Water Storage & Supply
On average, California receives about 200 million acre-feet of water per year in the form of rain and snow. However, we rarely experience an average year. California has the most variable weather conditions in the nation, often fluctuating between extreme drought and extreme flood. Climate change may intensify that variability.
The Department of Water Resources built the State Water Project (SWP) to increase statewide water supply reliability. Constructed in the 1960s and 1970s, the SWP is a network of dams, canals, and pumping plants that store and deliver water to people, farms, and industry.
We operate and maintain this complex water storage and supply system, transporting water more than 700 miles from California’s northern Sierra Nevada mountains south to Los Angeles and beyond.
The State Water Project delivers water to 29 water contractors in the state. These water contractors, in turn, sell water to their customers. The SWP supplies water to almost 27 million Californians and about a million acres of farmland.
Key features of this engineered water supply system include:
Dams – Dam construction is the centerpiece of a water supply system that defies the seasonal and annual variability of our climate.

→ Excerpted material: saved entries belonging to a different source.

{"formula": "rhombohedral lutetium bromide (LuBr3)", "sg": "R-3", "xc": "DFT (r2SCAN)", "mean electron mass [m_e]": 1.42}
{"formula": "GaAlF6", "sg": "R-3", "xc": "r2SCAN+rVV10", "volume [Å³/atom]": 10.7}
{"formula": "RhTe3", "sg": "C2/m", "xc": "r2SCAN+D4, from the Fermi surface", "mean plasma frequency [eV]": 2.01}
{"formula": "NaLaTiO4", "sg": "P4/nmm", "xc": "HSE06, on the structure from r2SCAN, of the electrons alone, at long wavelengths", "birefringence in HSE06": 0.070, "refractive index in HSE06": 1.983}
{"formula": "Na2BeF4", "sg": "P21/c", "xc": "DFT (r2SCAN)", "static permittivity": 4.5}
{"formula": "hexagonal intermetallic KSr5Pt6", "sg": "P-6m2", "xc": "r2SCAN+rVV10", "energy of formation [eV/atom]": -0.70}
{"formula": "trigonal cerium copper phosphide (CeCu2P2)", "sg": "P-3m1", "xc": "DFT (r2SCAN)", "net moment [μB/atom]": 0.00}
{"formula": "rhombohedral bismuth molybdenum oxide (Bi6MoO12)", "sg": "R-3", "xc": "DFT (r2SCAN)", "net moment [μB/atom]": 0.00}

By engineering structures that strategically dam the flow of our rivers, we create reservoirs of water that can be tapped throughout the dry summer months and during drought. Because of the important function that dams serve in our modern water supply system, they are thoroughly monitored and carefully maintained. DWR manages 21 dams across the state. DWR’s Division of Safety of Dams monitors the safety of 1,250 dams across the state and is recognized as a national leader in dam safety.
California Aqueduct – We operate and maintain the California Aqueduct, which snakes through the Central Valley from the Sacramento-San Joaquin Delta down to Los Angeles and Riverside counties. The aqueduct relies on gravity to move water, and is periodically elevated by pumping plants. We operate 24 pumping plants, including the Edmonston Pumping Plant, which pumps water 1,926 feet over the Tehachapi Mountains.
The Sacramento-San Joaquin Delta – Water from Lake Oroville flows down the Feather and Sacramento rivers to the Sacramento-San Joaquin Delta, the hub of the state’s water delivery system. At the southern end of the Delta, giant pumps of the SWP and federal Central Valley Project feed aqueducts carrying water to the rest of the state. With our partners, we monitor the health of the complex Delta ecosystem to manage water resources adaptively.
DWR manages above-ground reservoirs and surface water. We also provide technical assistance for the management of underground reservoirs, also known as groundwater aquifers, through the execution of the 2014 Sustainable Groundwater Management Act.
Above ground storage – We manage 17 reservoirs:
- Antelope Lake
- San Luis Reservoir (shared with federal, Central Valley Project)
- Bethany Reservoir
- Castaic Lake
- Silverwood Lake
- Lake del Valle
- Elderberry Forebay
- Frenchman Lake
- Lake Davis
- O’Neill Forebay (shared with Central Valley Project)
- Lake Oroville
- Lake Perris
- Pyramid Lake
- Quail Lake
- Tehachapi Afterbay
- Thermalito Afterbay
- Thermalito Forebay
Lake Oroville, built in 1968, is the largest reservoir in the State Water Project. It receives water from the Feather River Watershed, which is released as needed to feed the Sacramento River and meet municipal, agricultural, and environmental needs downstream. Our reservoirs serve multiple benefits: flood protection, recreation, and habitat for fish and wildlife.
Underground storage – Underground reservoirs, or groundwater aquifers, are critical to the management of California’s precious water resources, especially during drought.
Unlike surface water, underground reservoirs have not historically been regulated. In 2014, Governor Edmund G. Brown Jr. signed into law the Sustainable Groundwater Management Act to bring depleted aquifers into balanced levels of pumping and recharge. DWR was tasked with providing assistance to local communities to achieve that goal.
Groundwater recharge is a means of replenishing underground reservoirs either directly through injection, or by allowing water to percolate into the ground, spreading basins, or some stormwater capture.
Surface storage can be operated with groundwater storage to increase opportunities for groundwater recharge during high flow periods.
With a resource as precious as water, disputes over how it should be controlled, managed and distributed will always remain. The state’s increasing population creates more pressure for improving the water supply and storage infrastructure. Some propose conventional dams, some off-stream reservoirs to protect fish and wildlife, and others lobby for increased emphasis on water conservation, recycling, desalination and storm water capture. Water marketing and water transfers to move water to areas of demand are receiving attention.